Output all of the data below exactly as given.

● **Collected material**:
-*-

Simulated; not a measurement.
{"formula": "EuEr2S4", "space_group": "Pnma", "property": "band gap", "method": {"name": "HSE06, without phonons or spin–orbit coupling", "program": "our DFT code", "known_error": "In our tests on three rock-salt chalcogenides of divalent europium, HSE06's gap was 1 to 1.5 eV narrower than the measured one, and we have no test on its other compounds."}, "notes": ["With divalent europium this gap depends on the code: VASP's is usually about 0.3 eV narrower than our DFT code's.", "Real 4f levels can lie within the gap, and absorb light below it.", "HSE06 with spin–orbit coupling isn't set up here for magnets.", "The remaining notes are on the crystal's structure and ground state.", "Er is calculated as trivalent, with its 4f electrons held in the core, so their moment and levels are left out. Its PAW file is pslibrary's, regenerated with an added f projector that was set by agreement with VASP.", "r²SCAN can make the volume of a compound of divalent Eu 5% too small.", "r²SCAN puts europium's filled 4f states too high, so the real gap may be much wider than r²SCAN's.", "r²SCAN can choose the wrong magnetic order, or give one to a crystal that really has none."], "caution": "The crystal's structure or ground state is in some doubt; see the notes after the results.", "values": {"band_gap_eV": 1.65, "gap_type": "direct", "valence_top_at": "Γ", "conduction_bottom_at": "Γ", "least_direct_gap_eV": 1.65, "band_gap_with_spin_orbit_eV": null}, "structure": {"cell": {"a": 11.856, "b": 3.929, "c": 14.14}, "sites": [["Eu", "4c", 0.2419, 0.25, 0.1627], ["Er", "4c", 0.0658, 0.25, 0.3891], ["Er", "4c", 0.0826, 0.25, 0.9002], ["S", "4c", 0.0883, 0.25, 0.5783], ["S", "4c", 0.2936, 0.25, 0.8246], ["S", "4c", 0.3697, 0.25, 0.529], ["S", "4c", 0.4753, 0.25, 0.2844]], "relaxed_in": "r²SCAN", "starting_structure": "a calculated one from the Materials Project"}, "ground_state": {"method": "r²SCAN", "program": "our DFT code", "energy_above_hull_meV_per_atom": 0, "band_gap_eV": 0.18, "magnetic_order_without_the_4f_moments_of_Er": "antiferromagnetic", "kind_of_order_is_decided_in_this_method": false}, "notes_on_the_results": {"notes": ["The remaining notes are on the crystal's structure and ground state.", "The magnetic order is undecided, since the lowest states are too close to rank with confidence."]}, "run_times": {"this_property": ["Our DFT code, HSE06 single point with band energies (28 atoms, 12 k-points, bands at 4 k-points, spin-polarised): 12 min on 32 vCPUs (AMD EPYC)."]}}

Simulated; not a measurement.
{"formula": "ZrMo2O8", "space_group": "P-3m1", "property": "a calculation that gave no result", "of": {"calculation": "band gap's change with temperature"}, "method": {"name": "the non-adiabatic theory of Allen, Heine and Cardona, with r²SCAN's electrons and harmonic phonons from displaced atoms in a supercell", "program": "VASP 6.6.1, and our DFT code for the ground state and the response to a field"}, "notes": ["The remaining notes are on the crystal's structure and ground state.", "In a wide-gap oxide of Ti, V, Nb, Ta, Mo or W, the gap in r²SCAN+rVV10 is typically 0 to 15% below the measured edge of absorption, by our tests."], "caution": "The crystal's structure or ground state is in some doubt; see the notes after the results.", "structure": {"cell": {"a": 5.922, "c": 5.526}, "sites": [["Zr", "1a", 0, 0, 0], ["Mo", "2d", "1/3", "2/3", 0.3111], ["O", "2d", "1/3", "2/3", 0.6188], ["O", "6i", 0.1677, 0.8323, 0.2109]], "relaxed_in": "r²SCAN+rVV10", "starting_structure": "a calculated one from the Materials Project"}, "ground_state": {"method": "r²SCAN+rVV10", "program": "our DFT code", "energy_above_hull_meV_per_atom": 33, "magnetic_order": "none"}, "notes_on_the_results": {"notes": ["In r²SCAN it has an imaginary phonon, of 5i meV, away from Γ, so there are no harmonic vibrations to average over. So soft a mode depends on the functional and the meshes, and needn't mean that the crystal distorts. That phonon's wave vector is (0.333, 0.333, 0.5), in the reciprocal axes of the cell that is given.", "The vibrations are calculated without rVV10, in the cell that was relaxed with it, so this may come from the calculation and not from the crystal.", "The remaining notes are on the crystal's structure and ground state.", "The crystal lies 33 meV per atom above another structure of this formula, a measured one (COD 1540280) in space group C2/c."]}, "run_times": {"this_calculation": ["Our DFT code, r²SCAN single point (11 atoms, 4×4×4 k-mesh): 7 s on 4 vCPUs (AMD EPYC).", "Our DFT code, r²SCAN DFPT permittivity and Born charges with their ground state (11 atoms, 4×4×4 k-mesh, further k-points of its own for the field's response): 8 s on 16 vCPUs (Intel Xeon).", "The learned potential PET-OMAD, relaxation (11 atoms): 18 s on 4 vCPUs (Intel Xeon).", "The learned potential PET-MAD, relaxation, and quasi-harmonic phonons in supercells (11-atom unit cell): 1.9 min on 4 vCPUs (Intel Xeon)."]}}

-*-

● **Output of the task**:
Simulated; not a measurement.
{"formula": "EuEr2S4", "space_group": "Pnma", "property": "band gap", "method": {"name": "HSE06, without phonons or spin–orbit coupling", "program": "our DFT code", "known_error": "In our tests on three rock-salt chalcogenides of divalent europium, HSE06's gap was 1 to 1.5 eV narrower than the measured one, and we have no test on its other compounds."}, "notes": ["With divalent europium this gap depends on the code: VASP's is usually about 0.3 eV narrower than our DFT code's.", "Real 4f levels can lie within the gap, and absorb light below it.", "HSE06 with spin–orbit coupling isn't set up here for magnets.", "The remaining notes are on the crystal's structure and ground state.", "Er is calculated as trivalent, with its 4f electrons held in the core, so their moment and levels are left out. Its PAW file is pslibrary's, regenerated with an added f projector that was set by agreement with VASP.", "r²SCAN can make the volume of a compound of divalent Eu 5% too small.", "r²SCAN puts europium's filled 4f states too high, so the real gap may be much wider than r²SCAN's.", "r²SCAN can choose the wrong magnetic order, or give one to a crystal that really has none."], "caution": "The crystal's structure or ground state is in some doubt; see the notes after the results.", "values": {"band_gap_eV": 1.65, "gap_type": "direct", "valence_top_at": "Γ", "conduction_bottom_at": "Γ", "least_direct_gap_eV": 1.65, "band_gap_with_spin_orbit_eV": null}, "structure": {"cell": {"a": 11.856, "b": 3.929, "c": 14.14}, "sites": [["Eu", "4c", 0.2419, 0.25, 0.1627], ["Er", "4c", 0.0658, 0.25, 0.3891], ["Er", "4c", 0.0826, 0.25, 0.9002], ["S", "4c", 0.0883, 0.25, 0.5783], ["S", "4c", 0.2936, 0.25, 0.8246], ["S", "4c", 0.3697, 0.25, 0.529], ["S", "4c", 0.4753, 0.25, 0.2844]], "relaxed_in": "r²SCAN", "starting_structure": "a calculated one from the Materials Project"}, "ground_state": {"method": "r²SCAN", "program": "our DFT code", "energy_above_hull_meV_per_atom": 0, "band_gap_eV": 0.18, "magnetic_order_without_the_4f_moments_of_Er": "antiferromagnetic", "kind_of_order_is_decided_in_this_method": false}, "notes_on_the_results": {"notes": ["The remaining notes are on the crystal's structure and ground state.", "The magnetic order is undecided, since the lowest states are too close to rank with confidence."]}, "run_times": {"this_property": ["Our DFT code, HSE06 single point with band energies (28 atoms, 12 k-points, bands at 4 k-points, spin-polarised): 12 min on 32 vCPUs (AMD EPYC)."]}}

Simulated; not a measurement.
{"formula": "ZrMo2O8", "space_group": "P-3m1", "property": "a calculation that gave no result", "of": {"calculation": "band gap's change with temperature"}, "method": {"name": "the non-adiabatic theory of Allen, Heine and Cardona, with r²SCAN's electrons and harmonic phonons from displaced atoms in a supercell", "program": "VASP 6.6.1, and our DFT code for the ground state and the response to a field"}, "notes": ["The remaining notes are on the crystal's structure and ground state.", "In a wide-gap oxide of Ti, V, Nb, Ta, Mo or W, the gap in r²SCAN+rVV10 is typically 0 to 15% below the measured edge of absorption, by our tests."], "caution": "The crystal's structure or ground state is in some doubt; see the notes after the results.", "structure": {"cell": {"a": 5.922, "c": 5.526}, "sites": [["Zr", "1a", 0, 0, 0], ["Mo", "2d", "1/3", "2/3", 0.3111], ["O", "2d", "1/3", "2/3", 0.6188], ["O", "6i", 0.1677, 0.8323, 0.2109]], "relaxed_in": "r²SCAN+rVV10", "starting_structure": "a calculated one from the Materials Project"}, "ground_state": {"method": "r²SCAN+rVV10", "program": "our DFT code", "energy_above_hull_meV_per_atom": 33, "magnetic_order": "none"}, "notes_on_the_results": {"notes": ["In r²SCAN it has an imaginary phonon, of 5i meV, away from Γ, so there are no harmonic vibrations to average over. So soft a mode depends on the functional and the meshes, and needn't mean that the crystal distorts. That phonon's wave vector is (0.333, 0.333, 0.5), in the reciprocal axes of the cell that is given.", "The vibrations are calculated without rVV10, in the cell that was relaxed with it, so this may come from the calculation and not from the crystal.", "The remaining notes are on the crystal's structure and ground state.", "The crystal lies 33 meV per atom above another structure of this formula, a measured one (COD 1540280) in space group C2/c."]}, "run_times": {"this_calculation": ["Our DFT code, r²SCAN single point (11 atoms, 4×4×4 k-mesh): 7 s on 4 vCPUs (AMD EPYC).", "Our DFT code, r²SCAN DFPT permittivity and Born charges with their ground state (11 atoms, 4×4×4 k-mesh, further k-points of its own for the field's response): 8 s on 16 vCPUs (Intel Xeon).", "The learned potential PET-OMAD, relaxation (11 atoms): 18 s on 4 vCPUs (Intel Xeon).", "The learned potential PET-MAD, relaxation, and quasi-harmonic phonons in supercells (11-atom unit cell): 1.9 min on 4 vCPUs (Intel Xeon)."]}}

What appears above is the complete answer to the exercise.